Frequently Asked Questions
Can I use other nuts instead of macadamia?
You can, though the flavor will be different. Cashews are the closest substitute with their buttery, mild flavor and similar texture. Pecans or almonds also work well. The unique richness and crunch of macadamias is hard to replicate, but any of these alternatives will still make a delicious cookie.
What if I cannot find macadamia nuts?
Check the baking aisle, the snack aisle, or the bulk bins at your grocery store. Macadamia nuts are also widely available online. If you truly cannot find them, use roasted cashews as the most similar substitute. Make sure whatever nut you use is unsalted and roasted for the best flavor.

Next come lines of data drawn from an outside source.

Relaxed structures: Si0.5Ge0.5/Si0.75Ge0.25 on Si0.75Ge0.25(001)

Each layer is strained to the substrate's lattice, and an alloy is one quasirandom cell.

A superlattice of the two layers (Ge33Si63), relaxed in r2SCAN:
96
Lattice="7.7584 0 0 0 7.7584 0 0 0 33.132" pbc="T T T"
Ge 3.867 0.002 0.688
Si 0.005 3.9 0.706
Si 3.874 3.876 0.666
Ge 0.011 7.734 0.732
Si 1.952 3.9 2.04
Si 5.807 3.862 2.028
Si 5.805 0.017 2.09
Si 1.953 7.738 2.113
Ge 1.964 1.959 3.447
Si 5.793 1.957 3.42
Si 1.971 5.799 3.436
Ge 5.788 5.802 3.44
Si 3.912 1.971 4.828
Ge 7.721 1.972 4.838
Ge 0.032 5.786 4.836
Si 3.851 5.787 4.836
Ge 3.88 0.002 6.195
Si 3.881 3.877 6.199
Ge 7.757 0 6.257
Si 7.757 3.879 6.254
Ge 1.955 3.847 7.618
Ge 5.804 3.91 7.619
Ge 1.958 0.033 7.679
Ge 5.801 7.727 7.681
Si 1.971 1.96 9.074
Ge 5.789 1.959 9.072
Ge 1.97 5.801 9.072
Si 5.787 5.798 9.072
Ge 0.031 1.974 10.465
Si 3.853 1.974 10.465
Si 3.908 5.785 10.463
Ge 7.725 5.785 10.465
Ge 3.883 0 11.827
Si 3.88 3.88 11.845
Ge 7.755 0 11.886
Si 7.757 3.879 11.897
Si 5.805 3.849 13.22
Si 1.954 3.911 13.215
Si 1.957 7.727 13.238
Si 5.801 0.031 13.254
Ge 1.972 1.94 14.583
Si 5.788 1.947 14.615
Si 1.968 5.819 14.601
Ge 5.79 5.813 14.6
Si 3.891 1.942 16.003
Ge 7.745 1.938 16
Ge 0.029 5.822 16.007
Si 3.852 5.819 15.998
Si 3.848 3.883 17.34
Si 3.875 7.756 17.349
Si 0.003 0.004 17.408
Si 0.031 3.877 17.387
Si 1.958 0.002 18.735
Si 5.8 0.012 18.72
Si 1.952 3.879 18.742
Ge 5.807 3.867 18.714
Si 1.975 1.936 20.084
Si 5.781 1.919 20.09
Si 1.95 5.823 20.1
Ge 5.808 5.842 20.138
Ge 7.757 1.93 21.434
Si 3.878 1.955 21.471
Si 0.034 5.828 21.471
Si 3.845 5.803 21.502
Si 3.855 3.871 22.846
Ge 3.877 0.007 22.875
Ge 0.025 3.896 22.86
Ge 0.003 7.741 22.891
Si 1.968 3.853 24.245
Si 1.944 0.025 24.266
Ge 5.789 3.883 24.263
Si 5.815 7.755 24.285
Si 1.944 1.938 25.618
Si 5.815 1.918 25.645
Ge 1.947 5.82 25.623
Si 5.812 5.841 25.652
Si 0.011 1.936 26.977
Si 3.869 1.93 26.987
Si 3.896 5.828 27.014
Si 7.741 5.823 27.005
Si 0.023 3.871 28.324
Si 3.856 3.875 28.324
Si 0.005 0.008 28.354
Si 3.874 0.004 28.362
Si 5.819 0.027 29.7
Ge 5.818 3.848 29.687
Si 1.941 3.883 29.697
Si 1.939 7.753 29.72
Si 1.96 1.946 31.046
Si 5.798 1.919 31.086
Si 1.936 5.81 31.077
Ge 5.823 5.838 31.09
Ge 0.012 1.959 32.441
Si 3.867 1.957 32.426
Si 3.855 5.799 32.445
Si 0.025 5.799 32.461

Why are my cookies spreading flat?
Flat cookies usually mean the butter was too soft or partially melted when you started. It should be room temperature — soft enough to dent with your finger but still holding its shape. Also make sure your baking soda is not expired and that you are using enough flour. Chilling the dough for 30 minutes before baking can also help.
How should I chop macadamia nuts?
Place the nuts on a cutting board and use a sharp chef's knife to chop them into rough halves and quarters. You want a mix of sizes — some larger pieces for crunch and some smaller bits that distribute throughout the dough. Do not chop them too fine or they will disappear into the cookie.